Dino Saluzzi: Albores (ECM 2638)

Dino Saluzzi

Dino Saluzzi bandoneón
Recorded February-October 2019
Saluzzi Music Studios, Buenos Aires
Recording engineer: Néstor Diaz
Cover photo: Lisa Franz
Mastering: Christoph Stickel
Produced by Manfred Eicher
Release date: November 6, 2020

Whereas many of us who once painted with fingers as a child moved on to brushes, Dino Saluzzi seems to have ignored that transition. On Albores, an album born of reckoning, Saluzzi renders what Luján Baudino in his liner note calls an “inner landscape.”

“Adiós Maestro Kancheli” opens on a somber note by paying respects to the late Georgian composer, who passed away in 2019. And yet, what we are given is more than a tribute or homage; rather, it is an identity without personhood, a force that animates the spirit of bygone days. Such redemptions of memory are as integral to Saluzzi’s language as sunlight and rain are to crops. The levels of introspection so organically achieved on “Ausencias” and “Íntimo” are what only decades of artistic experience could elicit. Such power of restraint, he reminds us, is foreign to our younger selves. It is the method of a heart that knows only the scrape of life’s cuneiform.

One need only bathe in the waters of “Don Caye” (an ode to his father’s music) to know that if the bandoneón were a film camera, Saluzzi would be one of its greatest living auteurs. “Écuyère” reorients the lens on a larger scale. Its prosaic qualities illuminate characters whose motives, while ancient, feel as familiar as our skins. The same holds for “Ficción,” a more jagged mountain carved by patience. Like “La Cruz del Sur (2da cadencia),” it rises among the very Andes in which it was born.

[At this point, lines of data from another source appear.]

Relaxed structures from a DFT study of Zr(NMe2)4 adsorbed on bare α-Al2O3(0001)

They can include metastable forms and reference structures, such as a clean host or a free molecule. Learned potentials proposed many of the starting structures, and made any amorphous part.

A slab (Al56C8H24N4O84Zr), relaxed in r2SCAN+rVV10 with the first 35 atoms held:
177
Lattice="12.5758 0 0 -6.2879 10.891 0 0 0 31" pbc="T T F"
Al 0.001 0 5
Al 8.085 1.556 5
Al 3.594 3.112 5
Al -0.897 4.668 5
Al 7.187 6.224 5
Al 2.696 7.78 5
Al -1.796 9.335 5
O 11.002 0.59 5.137
O 1.299 1.069 5.137
O 3.871 1.453 5.137
O 6.511 2.146 5.137
O 9.383 2.625 5.137
O -0.621 3.009 5.137
O 2.019 3.702 5.137
O 4.892 4.181 5.137
O 7.464 4.565 5.137
O -2.472 5.258 5.137
O 0.401 5.737 5.137
O 2.972 6.121 5.137
O 5.612 6.814 5.137
O -4.091 7.293 5.137
O -1.519 7.677 5.137
O 1.121 8.369 5.137
O 3.994 8.848 5.137
O 6.565 9.233 5.137
O -3.37 9.925 5.137
O -0.498 10.404 5.137
O 2.074 10.789 5.137
Al 5.391 1.038 6.002
Al 0.899 2.594 6.002
Al 8.984 4.149 6.002
Al 4.492 5.705 6.002
Al 0.001 7.261 6.002
Al -4.49 8.817 6.002
Al 3.594 10.373 6.002
Al 2.695 0.519 6.284
Al 10.782 2.074 6.283
Al 6.289 3.633 6.283
Al 1.797 5.187 6.283
Al -2.694 6.743 6.284
Al 5.391 8.298 6.283
Al 0.897 9.853 6.283
O 4.279 0.06 7.283
O 6.795 0.562 7.288
O 9.592 0.936 7.288
O -0.219 1.619 7.284
O 2.303 2.117 7.283
O 5.107 2.49 7.281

Hope is most apparent in “Según me cuenta la vida – Milonga,” a language seeking a mouth through which to be spoken. What dances in one moment turns during the next into a forlorn gaze toward a horizon that could have been. And yet, the trajectory that has brought him here feels inevitable. As in the closing “Ofrenda – Tocata,” it has always been inside, waiting to be sung.

Despite its generally slow pacing, there is plenty of verve to discover throughout Albores. Saluzzi’s energy floats just out of grasp so that we are always seeking its next steps. It is also a meditation on the lung capacity of the bandoneón itself. It breathes for those who no longer breathe. It breathes for those who have yet to breathe. It breathes for all who continue to breathe. Hints of light between its buttons are enough to remind us that even as the sun sets where we stand, elsewhere, it is dawn.